Sterling continued to drift lower during Wednesday with an underlying lack of confidence in the UK fundamentals. There were also expectations that the Bank of England would adopt dovish guidance at Thursday’s policy meeting. Sterling was unable to move higher against the dollar and drifted back lower after the Wall Street open. Sterling posted gains after the Federal Reserve press conference as risk appetite also tended to strengthen.
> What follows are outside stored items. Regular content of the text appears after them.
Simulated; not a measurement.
{"formula": "CaMn2O4", "space_group": "Pbcm", "property": "relaxed structure and ground state", "method": {"name": "vdW-DF-cx", "program": "VASP 6.6.1", "in_general": "The crystal is relaxed with density functional theory in VASP, a plane-wave PAW code, using vdW-DF-cx, a nonlocal van der Waals functional, with spin. DFT starts from a learned potential's guess (PET-MAD or PET-OMat) where that lies near the starting structure, and from the starting structure too where the guess goes far. A few collinear magnetic orders are tried wherever a moment survives, and the relaxation keeps the starting symmetry unless such an order lowers it. All this is at 0 K, for perfectly ordered crystals, without zero-point energy, spin–orbit coupling or a Hubbard U. VASP gives the energies, forces and stresses, and our own optimiser moves the atoms and the cell, with the stress corrected for the finite cutoff.", "caveats": ["This functional's exchange is a GGA's, which makes a magnetic insulator's gap far too narrow, or closes it. In our test rev-vdW-DF2 gave NiCl₂ 1.0 eV, where HSE06 gave 4.2."]}, "notes": ["This functional's exchange is a GGA's, which makes a magnetic insulator's gap far too narrow, or closes it. In our test rev-vdW-DF2 gave NiCl₂ 1.0 eV, where HSE06 gave 4.2."], "structure": {"cell": {"a": 3.156, "b": 9.842, "c": 9.638}, "sites": [["Ca", "4d", 0.1821, 0.1462, 0.25], ["Mn", "8e", 0.3023, 0.6146, 0.5678], ["O", "4c", 0.096, 0.25, 0], ["O", "4d", 0.3068, 0.8171, 0.25], ["O", "8e", 0.3041, 0.5274, 0.108]], "relaxed_in": "vdW-DF-cx", "starting_structure": "a measured one from the Crystallography Open Database", "before_relaxation": {"space_group": "Pbcm", "cell": {"a": 3.149, "b": 9.98, "c": 9.66}, "sites": [["Ca", "4d", 0.185, 0.15, 0.25], ["Mn", "8e", 0.292, 0.613, 0.567], ["O", "4c", 0.099, 0.25, 0], ["O", "4d", 0.31, 0.814, 0.25], ["O", "8e", 0.295, 0.5263, 0.1085]]}}, "values": {"volume_Å3_per_atom": 10.69, "density_g_per_cm3": 4.75, "formation_energy_eV_per_atom": -2.244, "band_gap_eV": 1.4, "least_direct_gap_eV": 1.4, "magnetic_order": "antiferromagnetic", "net_spin_moment_μB_per_formula_unit": 0.0, "largest_atomic_spin_moment_μB": 3.01}, "measured": ["Measured at 280 K: a = 3.149 Å, b = 9.980 Å and c = 9.660 Å (Zouari et al., Journal of Alloys and Compounds, 2003; COD 9012372). The relaxed volume is 1.4% smaller. In the measured cell, the relaxed fractional coordinates put every atom within 0.04 Å of its measured place."], "notes_on_the_results": {"notes": ["Relaxed CaMn₂O₄: space group Pbcm, 28 atoms in the primitive cell, 10.69 Å³ per atom, 4.75 g/cm³", "Neighbours: Ca has 8 O at 2.28 to 2.63 Å [1 more O at 3.26 Å]. Mn has 6 O (4 at 1.88 to 1.95 and 2 at 2.40 to 2.41 Å) [MnO₆ octahedron, uneven bonds, angles 81 to 94°]. O1 has 4 Mn (2 at 1.95 and 2 at 2.41 Å, the nearest two 99° apart) and 2 Ca at 2.63 Å. O2 has 2 Mn at 1.88 Å (138° apart) and 2 Ca at 2.28 and 2.33 Å. O3 has 3 Mn (1 at 1.90, 1 at 1.91 and 1 at 2.40 Å, the nearest two 99° apart) and 2 Ca at 2.37 and 2.42 Å. The shortest Mn–Mn distance is 2.89 Å, Ca–Mn 3.13 Å and Ca–Ca 3.16 Å.", "Formation energy: −2.244 eV per atom, from fcc Ca (space group Fm-3m), antiferromagnetic fcc Mn (space group Fm-3m, not its usual form) and O₂ molecules.", "Magnetism: antiferromagnetic, with no net moment. Spins are opposed in all of the Mn–Mn pairs at 2.89 Å and in all at 2.97 Å. The pairs that O bridges at over 140° are Mn–O–Mn at 4.33 Å (168°), all parallel. The moments within atomic spheres, whose radii are about 0.4 of each atom's shortest bond and so grow with it, are Mn ±3.01, O3 ±0.03 μB.", "This is the lowest state found from 25 collinear starts. On the structure relaxed from parallel spins, rougher runs with fewer k-points give the states these energies in meV per Mn, by the share of Mn–Mn pairs that are opposed: this order (all at 2.90 Å, all at 3.07 Å, all at 3.15 Å, none at 3.19 Å, all at 3.49 Å and none at 4.40 Å), −106; none at 2.90 Å, all at 3.07 Å, all at 3.15 Å, all at 3.19 Å, all at 3.49 Å and none at 4.40 Å, −84; all at 2.90 Å, all at 3.07 Å, all at 3.15 Å, none at 3.19 Å, none at 3.49 Å and none at 4.40 Å, −81; all at 2.90 Å, none at 3.07 Å, none at 3.15 Å, all at 3.19 Å, all at 3.49 Å and none at 4.40 Å, −79; all at 2.90 Å, none at 3.07 Å, all at 3.15 Å, none at 3.19 Å, all at 3.49 Å and all at 4.40 Å, −68; parallel, 0. With each relaxed and with the full k-points, this state lies 120 meV per Mn below parallel spins. The list leaves out further states, from −67 up.", "Band gap (vdW-DF-cx): 1.40 eV, direct. That is in the zone of the magnetic cell, which is twice as large as the crystal's primitive cell and folds its bands."]}, "run_times": {"this_calculation": ["The learned potential PET-OMat, first guess at the structure, which DFT may not use (28 atoms): 10 s on 4 vCPUs (AMD EPYC).", "VASP, vdW-DF-cx single point, 31 runs (spin-polarised): from 2.5 min (28 atoms, 32 k-points, light settings) to 24 min (56 atoms, 45 k-points) on 32 vCPUs, summing to 4.1 h.", "The learned potential PET-OMat, finite-difference Hessian to precondition DFT's relaxation, 4 runs: from 9 s to 12 s (both of those: 28 atoms) on 4 vCPUs (AMD EPYC), summing to 43 s.", "VASP, vdW-DF-cx relaxation, 4 runs (spin-polarised): from 14 min (28 atoms, 20 k-points, 5 steps) to 55 min (56 atoms, 12 k-points, 5 steps) on 32 vCPUs (AMD EPYC), summing to 1.7 h.", "VASP, vdW-DF-cx single point with band energies (56 atoms, 45 k-points, bands at 58 k-points, spin-polarised): 2.2 h on 32 vCPUs (AMD EPYC).", "Together these used 255 vCPU-hours."]}}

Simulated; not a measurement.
{"formula": "LaIn2Sn2", "space_group": "Cmcm", "property": "relaxed structure and formation energy", "method": {"name": "r²SCAN", "program": "dft", "known_error": "On alloys and other crystals with few anions or none in our tests, it missed measured formation enthalpies by 0.05 eV per atom and volumes by 1.5% on average. Its competing phases and elements may have used any of our builds. Put on one zero, their energies agreed within 0.13 meV per atom in nine of ten, but about one magnetic run in fifty ended in another state."}, "notes": ["A learned potential took the relaxation's first steps, and DFT finished it. No distortion of lower symmetry was looked for, except any that an order of spins or orbitals brings, so the crystal may be unstable against one.", "The values with spin–orbit coupling rest on a further run, with no atom moved. All the others leave it out.", "The hull is built from a list of measured and predicted phases of these elements, in the same method. Most of those were relaxed by a learned potential and then loosely by DFT, which in a few left the potential's cell as it was.", "The states at the Fermi level are averaged over about 0.1 eV.", "A label such as In1 counts that element's sites, in the structure's order.", "The formation energy is relative to double hcp La, tetragonal In and grey Sn.", "Our list of phases has no other structure of this formula, so none was compared.", "r²SCAN puts grey tin, the reference for Sn, about 0.1 eV per atom too far below white tin, the metal (against the real difference in Mehl et al., arXiv:2010.07168). So a metal's formation energy can be about 0.1 eV too high for each Sn atom, as our fit to measured intermetallics also finds, with a wide scatter. That changes its energy above the hull only where elemental Sn is a competing phase."], "structure": {"cell": {"a": 4.662, "b": 25.314, "c": 4.638}, "sites": [["La", "4c", 0, 0.1479, 0.25], ["In", "4c", 0, 0.5456, 0.25], ["In", "4c", 0, 0.9557, 0.25], ["Sn", "4c", 0, 0.3582, 0.25], ["Sn", "4c", 0, 0.7494, 0.25]], "relaxed_in": "r²SCAN", "before_relaxation": {"source": "a calculated one from the Alexandria database", "space_group": "Cmcm", "cell": {"a": 4.671, "b": 25.408, "c": 4.649}, "sites": [["La", "4c", 0, 0.1486, 0.25], ["In", "4c", 0, 0.5465, 0.25], ["In", "4c", 0, 0.9538, 0.25], ["Sn", "4c", 0, 0.3553, 0.25], ["Sn", "4c", 0, 0.7495, 0.25]]}}, "values": {"formation_energy_eV_per_atom": -0.399, "energy_above_hull_meV_per_atom": 82, "cohesive_energy_eV_per_atom": 3.45, "band_gap_eV": 0.0, "states_at_fermi_level_per_eV_per_atom": 0.6, "unenhanced_sommerfeld_coefficient_mJ_per_K2_per_mol_of_atoms": 1.42, "density_g_per_cm3": 7.35, "volume_Å3_per_atom": 27.36, "magnetic_order": "none", "formation_energy_with_spin_orbit_eV_per_atom": -0.402, "band_gap_with_spin_orbit_eV": 0.0, "states_at_fermi_level_with_spin_orbit_per_eV_per_atom": 0.6, "dimensions_of_bonding": 3, "is_polar": false, "nearest_neighbours_Å": {"In–In": 3.22, "La–Sn": 3.29, "Sn–Sn": 3.29}, "neighbours": {"La": "8 Sn (4 at 3.29, 2 at 3.47 and 2 at 3.48 Å) and 4 In (2 at 3.48 and 2 at 3.50 Å) [cuboctahedron]", "In1": "8 In (2 at 3.26, 2 at 3.27 and 4 at 3.29 Å), 2 Sn at 3.36 Å and 2 La at 3.48 Å [cuboctahedron]", "In2": "8 In (2 at 3.22, 2 at 3.26 and 4 at 3.29 Å), 2 Sn at 3.40 Å and 2 La at 3.50 Å [cuboctahedron]", "Sn1": "4 La at 3.29 Å, 4 In (2 at 3.36 and 2 at 3.40 Å) and 4 Sn (2 at 3.58 and 2 at 3.61 Å) [cuboctahedron]", "Sn2": "8 Sn (4 at 3.29, 2 at 3.58 and 2 at 3.61 Å) and 4 La (2 at 3.47 and 2 at 3.48 Å)"}, "lowest_mixture_of_other_formulas": [{"formula": "LaIn2Sn", "space_group": "P4/mmm", "share_of_atoms": 0.8, "formation_energy_eV_per_atom": -0.601, "structure_is_from": "Alexandria"}, {"formula": "Sn", "share_of_atoms": 0.2}], "energy_above_that_mixture_meV_per_atom": 82}, "notes_on_the_results": {"notes": ["No lower state came from starting with parallel or opposed spins."]}, "run_times": {"relaxation_and_ground_state": ["The learned potential PET-MAD, first guess at the structure, which DFT may not use (10 atoms): 22 s on 4 vCPUs (AMD EPYC).", "r²SCAN single point, 9 runs (10 atoms): from 14 s (120 k-points, light settings) to 48 s (120 k-points, spin-polarised, light settings) on 4 vCPUs (Intel Xeon), summing to 4.0 min.", "r²SCAN single point, 4 runs (20 atoms, spin-polarised, light settings): from 15 s (60 k-points) to 49 s (98 k-points) on 16 vCPUs (Intel Xeon), summing to 1.8 min.", "r²SCAN relaxation, 2 runs (10 atoms, 8 steps): 26 s (160 k-points) and 29 s (128 k-points) on 16 vCPUs (Intel Xeon).", "r²SCAN single point with band energies (10 atoms, 243 k-points, bands at 152 k-points): 16 s on 16 vCPUs (Intel Xeon).", "r²SCAN single point with density of states (10 atoms, 100 k-points, 800-point k-mesh for the density of states): 12 s on 16 vCPUs (Intel Xeon).", "r²SCAN+SOC single point with density of states (10 atoms, 100 k-points, 800-point k-mesh for the density of states): 54 s on 16 vCPUs (Intel Xeon).", "Together these used 83 vCPU-minutes."]}}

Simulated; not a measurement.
{"formula": "Cs2ZnZr2F12·6H2O", "space_group": "P2_1/c", "property": "refractive index and optical absorption", "method": {"name": "r²SCAN by independent particles, moved to HSE06's gap, without excitons, local fields, phonons or spin–orbit coupling", "program": "dft", "known_error": "In our tests on 54 crystals with direct gaps over 1.2 eV, it missed the refractive index measured below the gap by 3% on average, while Abbe numbers were about a quarter too high, and absorption near the edge was often only half the measured."}, "notes": ["The onsets share the error of HSE06's gap. In our tests on 19 crystals other than halides to which it gave over 6 eV, HSE06 missed the measured gap, mostly an edge of absorption, by 0.65 eV on average, and was usually too narrow.", "The remaining notes are on the crystal's structure and ground state.", "The gap in r²SCAN is typically 20 to 30% too narrow, by our tests."], "caution": "Some of these results are doubtful; see the notes after them.", "structure": {"cell": {"a": 6.927, "b": 10.362, "c": 13.235, "beta": 115.96}, "sites": [["Cs", "4e", 0.4186, 0.2109, 0.4295], ["Zn", "2a", 0, 0, 0], ["Zr", "4e", 0.1734, 0.0157, 0.6501], ["O", "4e", 0.0753, 0.6211, 0.6389], ["O", "4e", 0.1538, 0.6212, 0.4299], ["O", "4e", 0.2872, 0.1047, 0.083], ["H", "4e", 0.0533, 0.6857, 0.3808], ["H", "4e", 0.1071, 0.5787, 0.7102], ["H", "4e", 0.1651, 0.6987, 0.6562], ["H", "4e", 0.2093, 0.5719, 0.3852], ["H", "4e", 0.2783, 0.1733, 0.1314], ["H", "4e", 0.4212, 0.0578, 0.1256], ["F", "4e", 0.0164, 0.6126, 0.0085], ["F", "4e", 0.0898, 0.007, 0.3232], ["F", "4e", 0.1664, 0.211, 0.686], ["F", "4e", 0.3028, 0.6636, 0.1997], ["F", "4e", 0.3396, 0.0242, 0.8243], ["F", "4e", 0.4228, 0.0525, 0.6188]], "relaxed_in": "r²SCAN", "starting_structure": "a measured one from the Crystallography Open Database"}, "values": {"refractive_index_at_long_wavelengths": 1.47, "electronic_permittivity": 2.16, "refractive_index_at_589_nm": 1.48, "refractive_index_at_589_nm_by_polarisation": {"at 44° from c": 1.47, "along b": 1.48, "at 18° from a": 1.49}, "birefringence_at_long_wavelengths": 0.017, "birefringence_at_589_nm": 0.018, "abbe_number": 86, "onset_of_direct_absorption_at_1_per_μm_eV": 8.15, "onset_above_band_gap_eV": 0.47, "onset_of_direct_absorption_at_10_per_μm_eV": 9.28, "direct_absorption_at_589_nm_per_μm": 0, "efficiency_of_an_ideal_solar_cell_0.5_μm_thick_by_direct_absorption_percent": 0.0}, "ground_state": {"method": "r²SCAN", "program": "dft", "energy_above_hull_meV_per_atom": 0, "magnetic_order": "none"}, "notes_on_the_results": {"notes": ["Every transition is moved up by 1.54 eV, which makes the least direct gap 7.68 eV, as in HSE06. That is also its band gap.", "The transition across r²SCAN's least direct gap, at Γ, is forbidden or nearly so: its Kane energy 2|p|²/m is under 0.01 eV. The first transition at that point whose mean Kane energy is 1 eV or more lies 1.48 eV higher.", "Direct absorption that is under 1 per μm, but can still matter in a thick piece, begins at the least direct gap of 7.68 eV.", "Some polarisation reaches 1 per μm at 7.83 eV, but from 7.85 to 8.12 eV none does, and only at 8.62 eV do they all. The first polarisation lies along b and the last nearly perpendicular to the ab plane, 90° apart. In between, the strongest absorption falls back to 0.08 per μm, at 8.09 eV.", "Up to 15 eV, the mean ε₂, smoothed by 0.1 eV, has peaks of 2.1 at 9.9 eV, 2.6 at 12.2 eV and 2.2 at 12.8 eV.", "A weaker band lies below the main absorption, and the onset at 1 per μm may be either's."]}, "run_times": {"this_property": ["HSE06 single point with band energies (70 atoms, 12 k-points, bands at 6 k-points): 55 s on 32 vCPUs (AMD EPYC).", "r²SCAN single point with independent-particle optics (70 atoms, 24 k-points, 409 bands, k·p interpolation between the k-points): 1.7 min on 16 vCPUs (AMD EPYC).", "r²SCAN single point with independent-particle optics (70 atoms, 24 k-points, 1 k-point for the optics, 154 empty bands): 41 s on 16 vCPUs (AMD EPYC).", "Together these used 67 vCPU-minutes."]}}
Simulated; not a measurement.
{"material": "amorphous Ge₉Te₇₁S₂₀", "nominal_atomic_percent": {"Ge": 9.0, "S": 20.0, "Te": 71.0}, "how_its_cells_were_made": "A learned potential (a NEP) cooled 6 melts of about 100 atoms (starting temperature 1200 K) at 0.7 K/ps, under 0.3 GPa, and another, PET-MAD, annealed them. VASP, in r²SCAN+rVV10 without spin, then relaxed each glass's atoms and volume at 0 K. The melts were cooled under a load, which was chosen to bring six trial glasses near their measured densities. So fast a quench leaves more disorder than a real glass has, and the composition may really crystallise or unmix.", "caution": "Some of these results are doubtful; see the notes after them.", "cell": "Number 2 of 6. One cell's values scatter about the glass's.", "atoms_in_the_cell": {"Ge": 9, "S": 20, "Te": 71}, "structure": {"method": "A learned potential's quench, last relaxed in r²SCAN+rVV10 by our DFT code.", "cubic_cell_side_angstrom": 15.032, "positions_angstrom": {"Ge": [[6.35, 6.57, 4.63], [14.93, 4.6, 4.5], [12.32, 6.49, 3.51], [9.26, 4.87, 3.66], [1.69, 5.95, 1.8], [8.06, 5.03, 0.38], [12.43, 3.11, 2.66], [4.96, 4.88, 1.99], [3.15, 5.46, 4.78]], "S": [[13.39, 3.02, 4.72], [7.41, 4.62, 4.9], [4.64, 6.43, 6.12], [9.0, 6.31, 1.98], [11.89, 8.5, 2.67], [5.64, 6.91, 2.55], [4.12, 3.75, 3.71], [1.53, 4.56, 6.07], [13.09, 1.59, 1.26], [12.53, 5.16, 1.75], [0.78, 4.06, 2.53], [6.5, 3.55, 1.07], [3.37, 5.32, 0.46], [2.36, 7.13, 3.55], [5.64, 5.98, 13.07], [4.5, 11.09, 6.3], [10.77, 5.83, 4.98], [14.14, 6.65, 4.78], [0.23, 7.15, 0.63], [7.01, 6.75, 14.38]], "Te": [[3.97, 13.77, 11.62], [0.58, 14.06, 8.83], [3.14, 8.82, 9.05], [13.6, 11.03, 0.19], [0.87, 14.53, 6.06], [8.35, 9.43, 12.74], [5.48, 10.19, 8.27], [14.08, 9.64, 2.88], [8.68, 12.97, 6.5], [10.31, 5.29, 12.0], [10.38, 10.9, 7.33], [13.07, 5.44, 12.99], [5.57, 11.45, 11.95], [6.25, 6.55, 10.77], [1.49, 0.22, 2.22], [9.01, 1.88, 7.0], [10.99, 14.48, 10.73], [13.27, 11.73, 4.57], [1.57, 6.37, 12.02], [7.85, 8.59, 5.2], [0.19, 2.62, 14.67], [5.26, 3.42, 7.82], [12.87, 12.16, 8.24], [5.09, 14.61, 6.74], [2.9, 1.3, 6.34], [3.47, 4.68, 9.52], [8.61, 11.91, 3.63], [4.79, 14.92, 14.85], [9.9, 2.49, 2.91], [3.15, 12.89, 9.01], [1.64, 8.32, 14.01], [11.31, 7.34, 9.58], [7.69, 7.68, 7.86], [8.77, 0.58, 14.36], [9.98, 3.67, 14.26], [1.79, 1.2, 11.3], [7.29, 0.69, 5.22], [1.85, 10.44, 6.67], [7.82, 4.22, 10.45], [7.09, 13.42, 14.86], [0.16, 7.89, 10.09], [14.18, 9.77, 7.5], [9.2, 10.04, 9.91], [5.93, 2.57, 11.92], [9.63, 12.03, 11.85], [1.86, 11.91, 14.73], [9.54, 5.55, 8.13], [11.69, 3.09, 9.8], [10.84, 10.96, 0.38], [13.18, 1.59, 7.98], [2.16, 11.24, 3.73], [2.67, 2.94, 13.23], [12.5, 14.56, 13.09], [5.59, 1.16, 9.41], [0.75, 14.61, 14.61], [13.51, 2.72, 12.4], [3.95, 9.26, 11.84], [3.68, 13.61, 2.15], [12.91, 8.54, 11.95], [13.41, 5.45, 9.31], [8.36, 0.86, 11.64], [7.82, 9.84, 1.69], [10.65, 8.41, 13.92], [1.17, 3.17, 9.37], [12.92, 13.91, 2.98], [11.03, 14.92, 7.06], [0.97, 12.11, 12.09], [13.23, 11.91, 12.45], [4.83, 10.35, 3.59], [10.26, 13.6, 2.02], [5.3, 10.47, 0.77]]}}, "density": {"method": "The volume that VASP's r²SCAN+rVV10 gave after the learned potential's quench.", "known_error": "It was about 4% under the measured density in 32 chalcogenide glasses and films.", "g_per_cm3": 5.06}, "thermal_conductivity": {"method": "Calculated by the harmonic theory of Allen and Feldman, in r²SCAN+rVV10 without spin, by our plane-wave PAW DFT code. That relaxed the cell's atoms again at its volume, to 0.003 eV/Å, and found its force constants by perturbation theory, at 300 eV and Γ. They were interpolated to 4×4×4 wavevectors. The long-ranged forces of the Born charges are left out in this cell, where the filled and empty levels at that k-point, which may be a defect's, lie within 0.5 eV, and the levels there are smeared by 0.05 eV. A mode's diffusivity sums its couplings to the others by the heat flux, and we gave that sum's delta function a Gaussian's standard deviation of 0.31 meV, which is four spacings of the lower half of the modes. The modes have Bose–Einstein statistics, and the structure is frozen at every temperature. Anharmonicity, the long free paths of sound waves, any electrons' heat and a film's interfaces are left out.", "known_error": "It usually reads low, and it failed its check on changes. For about 35 chalcogenide glasses and films at room temperature, it gave a median of about 0.75 of the measured value, and 0.6 to 1.15 for eight in ten. Most bulk selenides read about 0.7, as did Ge₂Sb₂Te₅, the best-measured film, while one laboratory's films and two Te-rich glasses mostly read high. It followed the changes among bulk Ge–Ga–Se glasses, but among like tellurides it did worse than assuming none. Other temperatures are unchecked, and many such glasses soften or crystallise below 600 K.", "at_300_k_w_per_m_k": 0.141, "along_x_y_and_z_at_300_k_w_per_m_k": [0.194, 0.118, 0.111], "by_temperature_w_per_m_k": {"100 K": 0.129, "150 K": 0.136, "200 K": 0.139, "250 K": 0.14, "300 K": 0.141, "400 K": 0.142, "500 K": 0.142, "600 K": 0.143}}, "notes_on_the_results": {"caution": ["Some or all of this glass's cells have partly unmixed, into domains about as wide as a cell. So the values can depend on the cell's size, and needn't be a uniform glass's. "]}, "run_times": ["r²SCAN+rVV10 relaxation, perturbation theory and Allen–Feldman sums in our DFT code (100 atoms): 2,555 s on 16 vCPUs (AMD EPYC)."]}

The Bank of England will announce the policy decision on Thursday with consensus forecasts for a further 50 basis-point hike to 4.00%. Guidance and revised forecasts will be very important for Sterling.
Key Data
12.00 Bank of England Interest Rate Decision Exp. 4% Prev. 3.5%
12.00 Bank of England Minutes
12.00 Monetary Policy Summary
12.30 Andrew Bailey Speech
The headline Euro-Zone CPI inflation rate declined to 8.5% for January from 9.2% and below consensus forecasts of 9.0%. The underlying rate, however, was unchanged at 5.2% and slightly above expectations of 5.1%. The core data maintained expectations that the ECB would maintain a hawkish policy stance. Consensus forecasts are for the ECB to increase interest rates by a further 50 basis points to 3.00% with guidance crucial.
Key Data
13.15 European Central Bank Interest Rate Decision Exp. 2.5% Prev. 2%
13.15 European Central Bank Rate on Main Refinancing Operations Exp. 3% Prev. 2.5%
13.15 European Central Bank Monetary Policy Decision Statement
13.45 European Central Bank Press Conference
The Federal Reserve increased interest rates by 0.25% at the latest policy meeting which was in line with consensus forecasts and the vote was unanimous. According to the statement, inflation has eased somewhat, but remains elevated. The committee also anticipates that further increases will be appropriate, although it will take into account the cumulative tightening and policy lags. The dollar posted gains in immediate reaction to the statement, but failed to hold the gains when Chair Powell stated that the Fed had come a long way, but there was more work to do on inflation. In this context, it would be very premature to declare victory. Powell stated that the disinflationary process has started, but this is only in around 25% of the core PCE. He does expect disinflation pressures will expand, but it’s not being seen yet. Powell suggested that two more rate hikes are potentially needed with a better balance needed in the labour market. He reiterated the high degree of uncertainty and that the Fed is data dependent. If the economy performs as expected there will not be scope for rate cuts this year as he again warned that it would be a major mistake to ease policy too quickly, but the situation could change if inflation declines faster than expected.